Taking an architectural view of services

I’m 18 months into my research at Glamorgan Business School, and at last have reached the stage where I am doing real stuff, and collecting real feedback and data.  These case studies are being conducted at two different government departments, and I’ve plans for one or two more during this year.

I’ve developed an approach to evaluating service designs, using a service quality model, based on experience and models drawn from the software architecture community.  One feature of this work has been to give all evaluations a set of stakeholder perspectives.  This seems to be opening up a host of research opportunities far beyond the scope of my project.

One of my case studies involves developing an improved public service, for which we have described 21 scenarios and identified 28 distinct stakeholders (which we have clustered into 12 groups).  Looking at each scenario from the perspective of each stakeholder group has produced a very rich and varied picture of the service, which can be viewed through the lens of a common service quality model.  This is more like a by-product of my method than an intended consequence, but the use of a common stable model opens up the possibility of benchmarking and classifying stakeholders according to their profile.

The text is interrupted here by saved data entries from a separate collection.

Simulation summary

NaLi7O4 [Cm], +1% biaxial strain in the (010) plane
functional: GGA-PBEsol
longest center-to-vertex distance in the O coordination polyhedron: 2.317 Å
strain perpendicular to the (010) plane: -0.539 %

Simulation summary

rev-vdW-DF2 run on Mo(CH2CHCH2)Cp(CO)2 adsorbed on Mo(110) precovered with 1.7 CH2CHCH2 per nm², surface cell area 1.75 nm² (remark: this method missed its lab check on clean surfaces; an adsorbed state may be short-lived; it may split as it lands) finished: ΔΔE_ads vs. clean surface (positive = weaker binding) = 0.40 eV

Simulation summary

DFT-r2SCAN gives the S_O–F_i complex in monoclinic HfO2 (charge -1, on the O site with 3 Hf at 2.04 to 2.14 Å, atom: F with 3 Hf at 2.14 to 2.55 Å, 5 O at 2.26 to 2.58 Å and 1 S at 2.61 Å, part of the defect) a Bader charge of F (ground state) of -0.80 e.
r²SCAN on r²SCAN+rVV10 geometries predicts that an F atom (bonded to Ti; F-Ti 1.76 Å) of intact adsorbed TiF4 on bare CoSi2(111), ending in a Si-Co-Si trilayer (coverage 0.91 per nm²) has a Bader charge of F (ground state) of -0.62 e, a Bader charge of F (with the core hole, counting its charge) of 0.02 e and an adsorbate's gain of Bader electrons with the core hole (which overstates the charge transfer) of 0.65.
r²SCAN on r²SCAN+rVV10 geometries gives an F atom (bonded to Mo; F-Mo 1.82 Å; one of 4 alike) of intact adsorbed MoF6 on a-Al2O3 with F coverage of 7.2 nm⁻² (adsorption density 0.90 nm⁻²) (remark: one small patch, and a learned potential made the glass; the surface is metastable, as it has a lower form; at best metastable, as a reacted form is lower; less sure, as electrons probably drifted into a level that the hole pulls down) a Bader charge of F (with the core hole, counting its charge) of 0.07 e and an adsorbate's gain of Bader electrons with the core hole (which overstates the charge transfer) of 0.43.
r²SCAN on r²SCAN+rVV10 geometries gives an F atom (in F5Mo; bonded to Mo) of reacted MoF6 (split into F5Mo (on Al and Ru) and F (on Al and Ru)) on RuAl(110) (clean surface) (adsorption density 1.00 nm⁻²) (remark: other products may be lower) a Bader charge of F (ground state) of -0.59 e, a Bader charge of F (with the core hole, counting its charge) of 0.02 e and an adsorbate's gain of Bader electrons with the core hole (which overstates the charge transfer) of 0.75.
r²SCAN on r²SCAN+rVV10 geometries predicts that an F atom (in F5Mo; bonded to Mo, and to 2 Co of the surface; one of 2 alike) of the adsorbed product of the step MoF6 → MoF5* + F* on adsorbate-free Co (0001) facet (adsorption density 1.19 nm⁻²) (remark: the product may have lower forms) has a Bader charge of F (ground state) of -0.71 e, a Bader charge of F (with the core hole, counting its charge) of -0.06 e and an adsorbate's gain of Bader electrons with the core hole (which overstates the charge transfer) of 0.56.
r²SCAN on r²SCAN+rVV10 geometries predicts that an F atom (bonded to Si, and to Zn of the surface) of intact adsorbed SiF4 on pristine am-InGaZnO4 surface (adsorption density 0.86 nm⁻²) (remark: one small patch, and a learned potential made the glass) has a Bader charge of F (ground state) of -0.81 e, a Bader charge of F (with the core hole, counting its charge) of -0.03 e and an adsorbate's gain of Bader electrons with the core hole (which overstates the charge transfer) of 0.20.
DFT-r2SCAN gives the V_Ti–F complex in TiSi [Pnma] (F coordinated by 3 Ti and 3 Si) a Bader charge of F of -0.84 e and a Bader volume of F of 10.1 Å³.
r²SCAN on r²SCAN+rVV10 geometries predicts that a surface F atom (bonded to Ti; level with the surface's top heavy atom; one of 6 alike) of fluorinated anatase TiO2(101), with 5.2 terminal F and 5.2 bridging F per nm² has a Bader charge of F (ground state) of -0.56 e and a Bader charge of F (with the core hole, counting its charge) of 0.06 e.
InGaZnO₄ with an amorphous structure, O atom (neighbours Zn at 1.95 Å (which has 6 O), Ga at 1.95 Å (6 O), Zn at 2.00 Å (5 O), In at 2.17 Å (7 O)), defect-free, quenched sample 7; r2SCAN ΔSCF (remark: not checked against measurements; a learned potential made the glass); ΔE_B(O 1s) with respect to the pristine-film O average -0.80 eV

Computed values

r2SCAN+rVV10 with HSE06 band edges predicts that R-3m Ca2PI(10-14) on F-43m CdS(110) has a valence band offset of Ca2PI with respect to CdS of 0.678 eV and a conduction band offset of Ca2PI with respect to CdS of 0.893 eV.

r2SCAN+rVV10 predicts that a tantalum triselenide (001)/YZn(110) junction has a work of separation W_sep of 1.96 J/m2, a shortest nearest-neighbor distance across the interface of 2.56 Å and a Φ(TaSe3) − Φ(YZn) of 1.95 eV.

r2SCAN+rVV10 gives a palladium(111)/silica(101) (P41212) junction a shortest nearest-neighbor distance across the interface of 2.16 Å and an interfacial dipole of -2.40 eV.

DFT (r2SCAN) predicts that AlTi on top of a-SiO2 (remark: a learned potential made the glass) has an effective work function of 4.08 eV, a vacuum work function of the electrode cleaved from the insulator of 4.02 eV and an unrelaxed W_sep of 1.28 J/m2.

r2SCAN+rVV10 predicts that a lanthanum lutetium oxide (001)/cesium oxide (10-14) junction has a work of separation W_sep of 0.771 J/m2, a shortest nearest-neighbor distance across the interface of 2.18 Å and an interfacial dipole of 2.60 eV.

r2SCAN+rVV10 gives a hexagonal gallium nitride (11-20)/ScAl3N4(010) [wurtzite (11-20)] junction a work of separation W_sep of 4.33 J/m2, a shortest nearest-neighbor distance across the interface of 1.89 Å and an interfacial dipole of 1.28 eV.

r2SCAN+rVV10 predicts that P63/mmc GaS(0001) on R-3m Bi2Te2S(0001) has a work of separation W_sep of 0.209 J/m2, a shortest nearest-neighbor distance across the interface of 3.67 Å and an interfacial dipole of -0.00332 eV.

r2SCAN+rVV10 predicts that P4/mbm Ta3B2(100) on P3121 Te(10-10) (remark: this method failed a lab check: work of separation) has a work of separation W_sep of 3.27 J/m2.

DFT (r2SCAN) gives La on GaP(110) a γ_int of -3.41 J/m2.

r2SCAN+rVV10 gives F-43m CdS(110) on Pnnm OsSb2(010) a work of separation W_sep of 0.986 J/m2, a shortest nearest-neighbor distance across the interface of 2.55 Å and an interfacial dipole of 0.0700 eV.

DFT (r2SCAN) predicts that amorphous SiO2/HfO2 with an oxide layer of 75% Mg and 25% Sc (remark: a learned potential made the glass) has a V_t shift of -0.385 V, a thickness increment Δt of 1.62 Å and a formation energy E_f per cation (crystalline oxide reference) of 0.106 eV.

r2SCAN+rVV10 predicts that Pbca HfO2(001) on P4/nmm BaHBr(001) has a work of separation W_sep of 0.763 J/m2, a shortest nearest-neighbor distance across the interface of 2.77 Å and an interfacial dipole of 0.573 eV.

Simulation summary

BaCuSb2 in P4/nmm
functional: r2SCAN+rVV10
reflectance (λ = 450 nm): 32 %
reflectance (λ = 550 nm): 27 %
reflectance (λ = 633 nm): 50 %
reflectance (λ = 650 nm): 54 %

First-principles data

PBEsol gives CaLa2HfO6 [R3] an elastic Debye temperature of 395.0 K.

HSE06+D3(BJ) gives S7 Sn3 Te1 Ti1 [P3m1] a calculated band gap of 0.00 eV.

Compound, Space group, Method, Result
rhombohedral Cr1 Mo1 O6 V2, R3, r2SCAN+U shifted to the HSE06 gap, RI at 589 nm (polarization ⊥ c) 2.61; index of refraction for c-polarized light (589 nm) 2.68
trigonal F6 Na1 Pu1 Tl1, P-31c, r2SCAN shifted to the HSE06 gap, RI at 589 nm (polarization ⊥ c) 1.53; index of refraction for c-polarized light (589 nm) 1.51
Ba2SnTe3, C2/c, r2SCAN+rVV10 shifted to the HSE06 gap, index of refraction for 589 nm light polarized perpendicular to the bc-plane 3.20; index of refraction for c-polarized light (589 nm) 3.30; b-axis refractive index at 589 nm 3.42
monoclinic Ba3 Ca1 Mo2 O9, C2, r2SCAN+U shifted to the HSE06 gap, principal refractive index at 589 nm (axis inclined 13° to c) 2.14; b-axis refractive index at 589 nm 1.91; refractive index for 589 nm light polarised at an angle of 12° to the a-axis 2.92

According to DFT (PBE), B2 CoHf (remark: not the ground state) has a mean Fermi velocity ⟨v_F⟩ of 4.925 10⁵ m/s. According to DFT (PBEsol), monoclinic Se [C2/m] has a mean Fermi velocity ⟨v_F⟩ of 5.999 10⁵ m/s.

Simulation summary

crystal & symmetry & system & method & remark & calculated band-gap energy [eV] \\
\hline
LaRuIrP2 & P4/nmm & (100) surface, 4.2 Å film & vdW-DF-C09 & - & 0.0 \\
Sc$_{2}$GaSn$_{3}$ & I4$_{1}$/amd, tetragonal & - & PBEsol & - & 0.0 \\
(100) LuPtAl surface & Pnma, orthorhombic & 10.0 Å thick film & HSE06 & - & 0.0 \\
(0001) Ti$_{3}$W$_{4}$ surface & R$\bar{3}$m, rhombohedral & 19.0 Å thick film & HSE06 & - & 0.0 \\
Ir$_{4}$Pt$_{4}$Cu$_{3}$Ni$_{3}$ & P1, triclinic & - & HSE06 & - & 0.0 \\
(010) CaMg$_{5}$Se$_{6}$ surface & C2/m, monoclinic & 5.9 Å thick film & HSE06 & - & 0.6 \\
LuPdAl & P-62m & (10-10) surface, 18.6 Å film & HSE06 & - & 0.0 \\
RbCrI$_{3}$ & C2/m, monoclinic & - & HSE06 & - & 2.1 \\
Mn$_{2}$IrAl & F$\bar{4}$3m, cubic & - & r2SCAN+rVV10 & - & 0.0 \\
LuScTaNbO$_{8}$ & P2, monoclinic & - & LDA & - & 3.7 \\
TaHfS3Se & Pm, No. 6 & 2D sheet, 1L nanosheet & HSE06+D3(BJ) & - & 0.0 \\
CdGeO$_{3}$ (cadmium metagermanate) & C2/c, monoclinic & (001) slab, 5.3 Å thick film & r²SCAN & - & 1.9 \\
Cs$_{2}$CuMnI$_{2}$Cl$_{4}$ & Fmmm, orthorhombic & - & LDA+U & - & 0.4 \\
CdSn$_{2}$I$_{6}$ & C2/m, monoclinic & two-dimensional crystal, layer number N = 1 & r2SCAN+D3(BJ)-ATM & - & 2.2 \\
TaTi$_{4}$Pt$_{3}$ & Cmmm, orthorhombic & - & LAK & - & 0.0 \\
MgSc2Mn & P4/mmm & - & HSE06 & - & 0.0 \\
Hf2Co6B & - & (111) film, about 9 Å thick (on the ordered crystal's own axes) & HSE06 & - & 0.0 \\
W$_{2}$O$_{3}$I$_{4}$ & C2/m, monoclinic & two-dimensional crystal, 2L & PBEsol & - & 0.0 \\
(11$\bar{2}$0) RbSbTe$_{2}$ surface & R3m, rhombohedral & 8.9 Å thick film & HISS & - & 1.9 \\
HfTaNb & I4mm, tetragonal & - & HSE06 & - & 0.0 \\
Cs$_{2}$TaCl$_{4}$I$_{2}$ & I4/mmm, tetragonal & - & HSE06 & doubtful: a missing or small moment may come from starting with too little spin, or none & 0.0 \\
(001) NiAu$_{2}$ surface & C2/m, monoclinic & 6.7 Å thick film & PBEsol+DMFT & - & 0.0 \\
BaSrAg$_{8}$Zn$_{2}$ & P$\bar{6}$m2, hexagonal & - & HSE06 & - & 0.0 \\
BaMg2Au & - & (001) film, about 13 Å thick (on the ordered crystal's own axes), with Cd for the outermost Mg & HSE06 & - & 0.0 \\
DFT results

Sr₂Pd₄As₃Sb (P4̄m2), neutral antisite antimony on the palladium sublattice (Sb(Pd)) (site 1 of 3), 30-atom supercell, referenced to the pure elements by mBEEF (remark: doubtful: it includes the strain energy of another functional's geometry) -> ΔEf 1.5 eV
Ca₃ZnAl₃Sn₂ (P31m), neutral zinc interstitial (Znᵢ), 27-atom supercell, referenced to the pure elements by DFT (LDA) (remark: doubtful: it includes the strain energy of another functional's geometry) -> ΔEf 1.1 eV
ZrNbCN (P3m1), neutral nitrogen interstitial (Nᵢ), 36-atom supercell, referenced to the pure elements by rev-vdW-DF2 (remark: doubtful: it includes the strain energy of another functional's geometry) -> ΔEf 2.8 eV
LuF₃ (lutetium fluoride) (Pm3̄m), neutral lutetium interstitial (Luᵢ), Lu-rich limit, 32-atom supercell by DFT-r2SCAN -> ΔEf 3.9 eV
KCuH₂ (I4̄2d), neutral hydrogen vacancy (V(H)), 32-atom supercell, referenced to the pure elements by WC (remark: doubtful: it includes the strain energy of another functional's geometry) -> ΔEf 1.5 eV
Mg₂Cd₂ZnTe₅ (I4̄m2), neutral zinc vacancy (V(Zn)), 50-atom supercell, referenced to the pure elements by vdW-DF-C09 (remark: doubtful: it includes the strain energy of another functional's geometry) -> ΔEf 2.6 eV
LiO (lithium peroxide) (P6̄m2), neutral lithium vacancy (V(Li)) (site 1 of 2), O-rich limit, 48-atom supercell by optB86b-vdW (remark: doubtful: it includes the strain energy of another functional's geometry) -> ΔEf 0.3 eV
Rh₂CoAl₄ (P4/mmm), neutral antisite cobalt on the rhodium sublattice (Co(Rh)) (site 2 of 2), 28-atom supercell, referenced to the pure elements by MACE-MPA-0 (machine-learned potential) -> ΔEf 1.0 eV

At the top level, the model breaks service quality into six characteristics: Functionality, Reliability, Usability, Efficiency, Maintainability, Adaptability.   We are now building profiles for these case study projects of different stakeholder groups – which ones care most about Efficiency, which ones are focused on Usability.  With enough data, I am sure we would find repeated patterns – no prizes for guessing what the finance department are most interested in. 

Will these vary by industry?  By type of service?  If the patterns are consistently repeated, can we use them to develop service design patterns, driving the quality of service design up, and the cost down?

I’ll be discussing these themes in my presentation at the Enterprise Architecture Conference Europe 2010 on 18th June.